WHAT THE TASK REQUIRES: From the entries below, transcribe exactly the lines between the line holding "Cs3LuAs2 (space group" and the line holding "P in Si(001)", inclusive; skip all other lines.
--
hexagonal Al5CuLa3 (space group P-62m, #189) / r2SCAN meta-GGA / energy of formation: -0.4 eV/atom
Tl2C2O5 (space group C2/c) / r2SCAN+rVV10 / density: 6.36 g/cm³ / energy above competing phases: 41 meV/atom / cohesive energy: 5.07 eV/atom
orthorhombic ClCu2O2Y (space group Cmmm, #65) / r2SCAN meta-GGA / calculated least direct gap: 1.90 eV
brownmillerite Ba2In2O5 / DD-r2SCANH with spin-orbit coupling / calculated band gap: 3.1 eV; vs lab value: optical gap = 2.94 eV (at an unstated temperature, by diffuse reflectance spectroscopy, on a polycrystal)
CaAlGeH (space group R-3m), (10-14) surface / r2SCAN+rVV10 / surface energy: 0.7 J/m2
orthorhombic HfSbSc (space group Cmcm, #63) / a learned potential, on slabs that it relaxed and DFT didn't / mean surface energy of the equilibrium shape, from slabs that a learned potential relaxed and DFT didn't: 1.13 J/m² / share of the equilibrium shape on its main form of face, from slabs that a learned potential relaxed and DFT didn't: 43 % / flatness of the equilibrium shape, from slabs that a learned potential relaxed and DFT didn't: 1.56 / elongation of the equilibrium shape, from slabs that a learned potential relaxed and DFT didn't: 1.01 / sphericity of the equilibrium shape, from slabs that a learned potential relaxed and DFT didn't: 0.86
Cs3LuAs2 (space group Pccm) / r2SCAN+rVV10 / net moment: 0.0 μB/atom
Mg10Pd9Au2 (space group I4mm) / r2SCAN meta-GGA / calculated band gap: 0.0 eV
SrCd2Br6 (space group C2/m) / rev-vdW-DF2 / net moment: 0.0 μB/atom
P in Si(001) at −2% strain under Br at Δμ = 0 eV / VASP (PBE) / clearing potential: -0.896 eV / mean surface stress: -0.193 N/m / distance to a phase boundary: 0.85 eV
trigonal AlGaS2Se (space group P-3m1, #164), (0001) face / r2SCAN+rVV10 / semilocal ionisation energy: 7.43 eV / semilocal electron affinity: 5.57 eV
perovskite CaZrS3 (space group Pnma) / r2SCAN meta-GGA / density: 3.39 g/cm³ / energy above competing phases: 25 meV/atom / cohesive energy: 5.36 eV/atom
--
RESPONSE AREA:
Cs3LuAs2 (space group Pccm) / r2SCAN+rVV10 / net moment: 0.0 μB/atom
Mg10Pd9Au2 (space group I4mm) / r2SCAN meta-GGA / calculated band gap: 0.0 eV
SrCd2Br6 (space group C2/m) / rev-vdW-DF2 / net moment: 0.0 μB/atom
P in Si(001) at −2% strain under Br at Δμ = 0 eV / VASP (PBE) / clearing potential: -0.896 eV / mean surface stress: -0.193 N/m / distance to a phase boundary: 0.85 eV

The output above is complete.